Awesome! Okay, I'll be careful! =D

 

EDIT: Followup question! Let's say I compress my texture using a specific compression format. I'm planning on using the following formats:

 - GL_COMPRESSED_SRGB_ALPHA_S3TC_DXT1_EXT (OGL 3)

 - GL_COMPRESSED_SRGB_ALPHA_BPTC_UNORM (OGL 4)

 - GL_COMPRESSED_RG_RGTC2 (normal maps)

 

From what I understand, the implementation is free to ignore these and compress the data in some other format, or possibly even leave the data uncompressed. What would happen if I were to load data precompressed in a format that the current implementation would ignore? Would the implementation re/decompress the data into a supported format? The data is meant to be streamed in using a separate OpenGL context which works fine for uncompressed textures, but on-the-fly compression turned out to be ridiculously slow.

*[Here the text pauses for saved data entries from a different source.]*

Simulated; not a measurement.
{"formula": "K2BiSi3O9", "space_group": "R3", "property": "orbital make-up of the electronic states", "method": {"name": "r²SCAN, with Löwdin's projections of the states", "program": "our DFT code", "known_error": "In our tests on 61 crystals, our DFT code and VASP agreed within 0.05 eV on a centre and 1 point on a share nine times in ten, but another choice of orbitals often changes a share by 10 to 60% of itself, and typically moves a centre by 0.1 eV, or by 0.3 for an early metal's d and 0.7 for a metal's p."}, "notes": ["Our DFT code projects the states on free atoms' orbitals, made orthogonal by Löwdin's method, and our own script averages over energy, so counts and shares are approximate.", "A shell's centre is the mean energy of the middle 80% of its filled states, over all its element's atoms, and its marks are the means around their 10% and 90% points. Its count includes its share of the bonds, so a formally empty shell has one too.", "What a shell has below the lowest energy that is counted, as in the 2s bands of N, O and F, is left out, so its count can be short.", "Energies are from the valence-band top, and states are counted down to −12 eV, or −17 for K 3p and Bi 6s. A shell may have gaps between its marks, so its centre is a mean and needn't be a level. Weight in a distant band can pull a mark far out, and the centre too.", "The shares of the highest filled and the lowest empty state are means over any states that are degenerate with them. Those within 0.3 eV can differ, since a flatter band nearby can outweigh that state.", "The rest of the states lies in shells that aren't named, such as most elements' outer s, or in no orbital, as between the atoms. Most metals' empty p shells aren't projected on, so their neighbours' counts and shares take in part of that weight.", "These states are calculated without spin–orbit coupling, which would split Bi 6p.", "The remaining notes are on the crystal's structure and ground state.", "The gap in r²SCAN is typically 20 to 30% too narrow, by our tests."], "values": {"filled_shells": {"K 3p": {"electrons_per_atom": 6.0, "centre_eV": -12.36, "lower_mark_eV": -12.7, "upper_mark_eV": -12.2}, "Bi 6s": {"electrons_per_atom": 1.4, "centre_eV": -8.75, "lower_mark_eV": -10.9, "upper_mark_eV": -0.5}, "Bi 6p": {"electrons_per_atom": 1.2, "centre_eV": -5.11, "lower_mark_eV": -6.9, "upper_mark_eV": -2.7}, "Si 3p": {"electrons_per_atom": 0.9, "centre_eV": -5.3, "lower_mark_eV": -7.9, "upper_mark_eV": -2.7}, "O 2p": {"electrons_per_atom": 5.1, "centre_eV": -3.56, "lower_mark_eV": -7.1, "upper_mark_eV": -1.7}}, "shares_within_0.3_eV_of_the_valence_band_top_percent": {"O 2p": 71, "Bi 6s": 20, "Si 3p": 2, "the rest": 6}, "shares_within_0.3_eV_of_the_conduction_band_bottom_percent": {"O 2p": 54, "Bi 6s": 33, "Si 3p": 3, "the rest": 10}, "shares_of_the_highest_filled_state_percent": {"O 2p": 72, "Bi 6s": 21, "Si 3p": 2, "the rest": 5}, "shares_of_the_lowest_empty_state_percent": {"O 2p": 53, "Bi 6s": 32, "Si 3p": 3, "the rest": 12}}, "structure": {"cell": {"a": 10.536, "c": 14.801}, "sites": [["K", "3a", 0, 0, 0], ["K", "9b", 0.0159, 0.2234, 0.5121], ["Bi", "3a", 0, 0, 0.2611], ["Bi", "3a", 0, 0, 0.7295], ["Si", "9b", 0.0107, 0.6208, 0.0099], ["Si", "9b", 0.0105, 0.5419, 0.5132], ["O", "9b", 0.0078, 0.6675, 0.4484], ["O", "9b", 0.0421, 0.6057, 0.617], ["O", "9b", 0.0375, 0.1987, 0.8193], ["O", "9b", 0.0776, 0.8925, 0.3457], ["O", "9b", 0.1813, 0.0607, 0.1753], ["O", "9b", 0.1766, 0.7057, 0.3029]], "relaxed_in": "r²SCAN", "starting_structure": "a guess, made by putting other elements into another crystal's structure, and relaxing or resizing it with learned potentials"}, "ground_state": {"method": "r²SCAN", "program": "our DFT code", "energy_above_hull_meV_per_atom": 0, "magnetic_order": "none"}, "notes_on_the_results": {"notes": ["The highest energy at which K 3p holds most of the states is −12.16 eV, and the next band begins 1.20 eV above that."]}, "run_times": {"this_property": ["Our DFT code, r²SCAN single point with density of states (30 atoms, 4×4×4 k-mesh, 7×7×7 k-mesh for the density of states): 2.9 min on 16 vCPUs (Intel Xeon)."]}}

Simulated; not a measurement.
{"material": "amorphous La₅₀Nb₂₅Ta₂₅ oxide", "family": "optical oxide films and glasses", "design": {"base": "La", "second": "Nb", "second_percent": 25, "third": "Ta", "third_percent": 25, "fourth": null, "fourth_percent": 0}, "nominal_atomic_percent": {"La": 16.67, "Nb": 8.33, "O": 66.67, "Ta": 8.33}, "method": "The learned potential PET-MAD-S 1.6 cooled 6 melts of about 96 atoms (starting temperature 4200 to 4500 K) at 93 to 99 K/ps, with its pressure corrected to DFT's, to 45% of their starting temperature, and then to 300 K in a few ps. r²SCAN+rVV10 then relaxed each glass's atoms and volume at 0 K. Springs kept the hot anions from pairing. So fast a quench leaves more disorder than a real glass has, and the composition may really crystallise or unmix. VASP then calculated the cells in r²SCAN+rVV10 at one k-point, without spin. A cell counts as relaxed if no force is over 0.15 eV/Å. A learned potential proposes how the ions follow a strain or a field, and directions in which it slides are pinned. That can leave one cell's modulus a fifth too high. The moduli are Voigt's averages, an upper bound. Neighbours are counted within 1.32 times the cation's usual distance to its three nearest anions, and their means are over the cations. The mean bond length averages each kind of bond's median. The formation energy is from the elements' crystals and molecules, whose runs had their own cutoff and k-meshes, with no correction. The electrons' responses are plain r²SCAN's. The spectrum is of independent electrons on a finer mesh, with the empty bands raised by HSE06's shift. Tauc's line is fitted where α is 30,000 to 200,000 per cm, and no gap is given where it ends well below the cells' lowest transitions. The index is at 633 nm, from ε∞ in a finite field, with that spectrum's dispersion.", "check_against_measurements": {"summary": "Against measurements on dense films and bulk glasses of oxides and oxynitrides, this method's mean error, and its root-mean-square error in a change, were: density 1% low and 5% (45 cases); Young's modulus 18% low and 21% (29 cases); index 1% high and 3% (34 cases); dielectric constant κ 3% low and 37% (76 cases); Tauc gap 13% low and 23% (31 cases, and 1 with no value). Over amorphous materials of all sorts, they were 1% high and 2% for 50 bond lengths, and 1% high and 13% for 53 coordination numbers. No formation energy or thermal conductivity was compared.", "properties": {"density": {"bar": "met", "least_change_taken_as_resolved": "12%"}, "Young's modulus": {"bar": "missed, with an error in a change of 21% (23% among films), against a bar of 11% and 64% for predicting no change", "least_change_taken_as_resolved": "26%"}, "refractive index": {"bar": "missed, with an error in a change of 4.1% among films, against a bar of 3.5% and 19% for predicting no change", "least_change_taken_as_resolved": "7%"}, "dielectric constant κ": {"bar": "missed, with an error in a change of 37% (45% among films), against a bar of 15% and 90% for predicting no change", "least_change_taken_as_resolved": "57%"}, "Tauc gap": {"bar": "missed, with an error in a change of 23%, against a bar of 9% and 39% for predicting no change", "least_change_taken_as_resolved": "26%"}, "mean bond length": {"bar": "missed, with an error in a change of 2.7% among films, against a bar of 2% and 22% for predicting no change", "least_change_taken_as_resolved": "4%"}, "mean coordination number": {"bar": "missed, with an error in a change of 13% (15% among films), against a bar of 10% and 69% for predicting no change", "least_change_taken_as_resolved": "17%"}}}, "known_limit": "In the comparison with measurements, five of nine films with much La or Zr had a calculated κ of 1.6 to 1.8 times the measured one, though two of LaLuO₃ had a third too little. So a rise in κ that comes from adding either may not be real.", "density_g_per_cm3": {"mean": 6.373, "standard_error": 0.051, "cells": 6}, "youngs_modulus_gpa": {"mean": 84.554, "standard_error": 5.315, "cells": 6}, "refractive_index": {"mean": 2.08, "standard_error": 0.015, "cells": 4}, "static_dielectric_constant": {"mean": 20.608, "standard_error": 0.831, "cells": 4}, "tauc_gap_ev": {"mean": 4.845, "standard_error": 0.054, "cells": 4}, "mean_coordination": {"mean": 6.536, "standard_error": 0.036, "cells": 6}, "mean_bond_length_angstrom": {"mean": 2.282, "standard_error": 0.006, "cells": 6}, "formation_energy_ev_per_atom": {"mean": -3.408, "standard_error": 0.007, "cells": 6}, "reuss_lower_bound_on_youngs_modulus_gpa": 77.416, "neighbours": {"La": {"O": {"number": 7.646, "median_distance_angstrom": 2.515}}, "Nb": {"O": {"number": 5.312, "median_distance_angstrom": 1.943}}, "O": {"La": {"number": 1.911, "median_distance_angstrom": 2.515}, "Nb": {"number": 0.664, "median_distance_angstrom": 1.943}, "Ta": {"number": 0.693, "median_distance_angstrom": 1.966}}, "Ta": {"O": {"number": 5.542, "median_distance_angstrom": 1.966}}}, "spectrum": {"note": "Near and below the gap it includes the defect states that so fast a quench leaves.", "photon_energy_ev": [3.8, 4.3, 4.8, 5.3, 5.8, 6.3, 6.8, 7.3, 7.8], "epsilon_2": [0.0, 0.0, 0.05, 0.42, 1.756, 3.289, 4.751, 5.288, 5.006]}, "notes_on_the_results": {"remarks": ["HSE06's highest filled and lowest empty levels at Γ, which may be a defect's, lie 4.89, 4.53, 4.64, 4.70 eV apart in the cells. It puts the six levels on each side of the gap 1.10 eV further apart, on average, than r²SCAN does.", "Tauc's line is fitted to the cells' mean r²SCAN spectrum of independent electrons, raised by that much, where α is 30,000 to 200,000 cm⁻¹. α first reaches 10,000 cm⁻¹ at 4.95 eV and 100,000 cm⁻¹ at 5.55 eV.", "The cells' own indices are 2.048, 2.081, 2.119, 2.070, and those cells' mean density is 6.363 g/cm³."]}, "run_times": ["melt and quench on the learned potential PET-MAD-S 1.6 (with VASP's single points, to correct its pressure), 6 runs (96 atoms): 4,579 to 12,215 s each on 4 vCPUs (AMD EPYC, Intel Xeon).", "r²SCAN+rVV10 relaxation in VASP, 6 runs (96 atoms): 1,414 to 3,035 s each on 16 vCPUs (AMD EPYC, Intel Xeon).", "r²SCAN response to a field in VASP, 4 runs (96 atoms): 3,461 to 5,443 s each on 16 vCPUs (AMD EPYC, Intel Xeon).", "r²SCAN+rVV10 force constants in VASP, 4 runs (96 atoms): 636 to 1,487 s each on 16 vCPUs (AMD EPYC, Intel Xeon).", "r²SCAN+rVV10 elastic constants in VASP, 6 runs (96 atoms): 1,183 to 3,279 s each on 16 vCPUs (AMD EPYC, Intel Xeon).", "HSE06 levels in VASP, 4 runs (96 atoms): 460 to 683 s each on 16 vCPUs (AMD EPYC).", "r²SCAN optical spectrum in VASP, 4 runs (96 atoms): 1,153 to 1,601 s each on 16 vCPUs (AMD EPYC).", "r²SCAN response to a field in VASP (again, by damped steps, as the Born charges had missed their sum rule) (96 atoms): 5,849 s on 16 vCPUs (AMD EPYC)."]}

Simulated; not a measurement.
{"formula": "Ba2AcUO6", "space_group": "P2_1/c", "property": "magnetic ground state among collinear orders", "method": {"name": "r²SCAN+U (U = 1 eV on uranium)", "program": "dft", "known_error": "On oxides and halides of Ce and uranium we have tested it on only two measured magnets, which are too few to give its error."}, "notes": ["The moments are spins alone, and a site's is that within a sphere whose radius is about 0.4 of its atom's shortest bond.", "The values with spin–orbit coupling rest on a further run, with no atom moved and the spins started along c. All the others leave it out. A small change in an actinide's spin doesn't show that the coupling matters little.", "The moments on uranium are the spins alone, without the orbital moment, which opposes the spin and is usually as large or larger. The real moments on uranium, and their order, may be quite different, or they may vanish.", "In our tests on UO₂, CeO₂ and CeF₃, the gap in r²SCAN+U was about 1 to 3 eV too narrow (against the measured gaps in Chen and Kaltsoyannis, J. Phys. Chem. C 126, 11426, 2022; Lukens et al., Chemical Science, 2023; and Itoh et al., Journal of Luminescence, 2009).", "With spin–orbit coupling a gap in r²SCAN+U is usually too narrow, so it needn't be nearer the real one than the gap without."], "caution": "Some of these results are doubtful; see the notes after them.", "structure": {"cell": {"a": 6.335, "b": 6.404, "c": 10.962, "beta": 124.91}, "sites": [["Ba", "4e", 0.2596, 0.0344, 0.7495], ["Ac", "2a", 0, 0, 0], ["U", "2d", 0.5, 0, 0.5], ["O", "4e", 0.1739, 0.0345, 0.2693], ["O", "4e", 0.2764, 0.6926, 0.0481], ["O", "4e", 0.3655, 0.2269, 0.0557]], "relaxed_in": "r²SCAN+U (U = 1 eV on uranium)", "starting_structure": "a calculated one from the Alexandria database"}, "values": {"magnetic_order": "ferromagnetic", "kind_of_order_is_decided_in_this_method": false, "net_moment_μB_per_formula_unit": 1.0, "magnetisation_T": 0.064, "site_moments_μB": {"U": 0.91}, "with_spin_orbit": {"sizes_of_spin_moments_μB": {"U": 0.84}, "net_spin_moment_μB_per_formula_unit": 0.95}, "without_it_on_the_same_k_points": {"sizes_of_spin_moments_μB": {"U": 0.91}, "net_spin_moment_μB_per_formula_unit": 1.0}, "list_of_orders": [{"order": "spins opposed in all of the U–U pairs at 6.34 Å, none at 6.38 Å and none at 6.40 Å", "energy_meV_per_magnetic_atom": -0.3}, {"order": "spins opposed in 1/3 of the U–U pairs at 6.34 Å, all at 6.38 Å and none at 6.40 Å", "energy_meV_per_magnetic_atom": -0.3}, {"order": "spins opposed in 2/3 of the U–U pairs at 6.34 Å, half at 6.38 Å and none at 6.40 Å", "energy_meV_per_magnetic_atom": -0.2}, {"order": "spins opposed in 1/3 of the U–U pairs at 6.34 Å, half at 6.38 Å and all at 6.40 Å", "energy_meV_per_magnetic_atom": -0.2}, {"order": "parallel spins", "energy_meV_per_magnetic_atom": 0}]}, "ground_state": {"method": "r²SCAN+U", "program": "dft", "energy_above_hull_meV_per_atom": 0}, "notes_on_the_results": {"notes": ["By their coarse meshes of k-points, the list's energies can be several meV off.", "The lowest orders that were compared lie within 1 meV per magnetic atom of each other, so in this method the crystal would order only below about 10 K, if at all, unless other pairs of spins couple more strongly.", "One compound that might be among its lowest competing phases, Ba₁₇U₁₁O₄₂ (from the Materials Project, space group P-1, with 70 atoms in its primitive cell), went uncalculated, so the energy above the hull may be too low.", "The magnetic order is undecided, since the lowest states are too close to rank with confidence. One of them has opposed spins and no net moment, and the values are for another.", "No state is clearly lower than this one, of those found from nine collinear starts. The list's distances and energies, per U, are from rougher runs with fewer k-points, on the structure relaxed from parallel spins. With the full k-points, and relaxed only where that promised a gain, the best other state lies 0.3 meV per U lower. That is so slight that parallel spins are shown by convention. The gap depends on the order: in r²SCAN+U and on the same k-points, another state, with opposed spins and no net moment, has a gap that is 0.11 eV wider. The list leaves out further states, from −0.1 up.", "The electrons with a U may settle in several states, and this is the lowest that a search found in this cell."]}}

I'm afraid that the streaming will completely break playability on some implementations.

 

The game is limited to OGL3+. I'd be happy enough if I knew that these specific formats are supported by Nvidia, AMD and possibly Intel to some extent.

 

EDIT2: My Nvidia GTX 770 driver reports that the supplied internal formats are being used.

 

EDIT3: Another question...

To avoid having to use several megabytes of VRAM, I've started streaming my texture to OpenGL in parts. Basically I allocate a small PBO, say a megabyte, and then in a loop upload a number of rows of pixels into this buffer depending on the format and resolution of the texture. This is to avoid needing a huge PBO to store the complete texture (uncompressed 4096x4096 textures were 64MBs). With uncompressed textures, it was easy to break up the texture into multiple parts. From what I can tell, all the above 3 formats compress data into 4x4 blocks. The question is how the compressed data is formatted. If I have a compressed 512x512 texture, can I just split up its data buffer into 128 equal parts and load these 512x4 strips using glCompressedTexSubImage2D()?


Edited by theagentd, 22 December 2013 - 09:21 PM.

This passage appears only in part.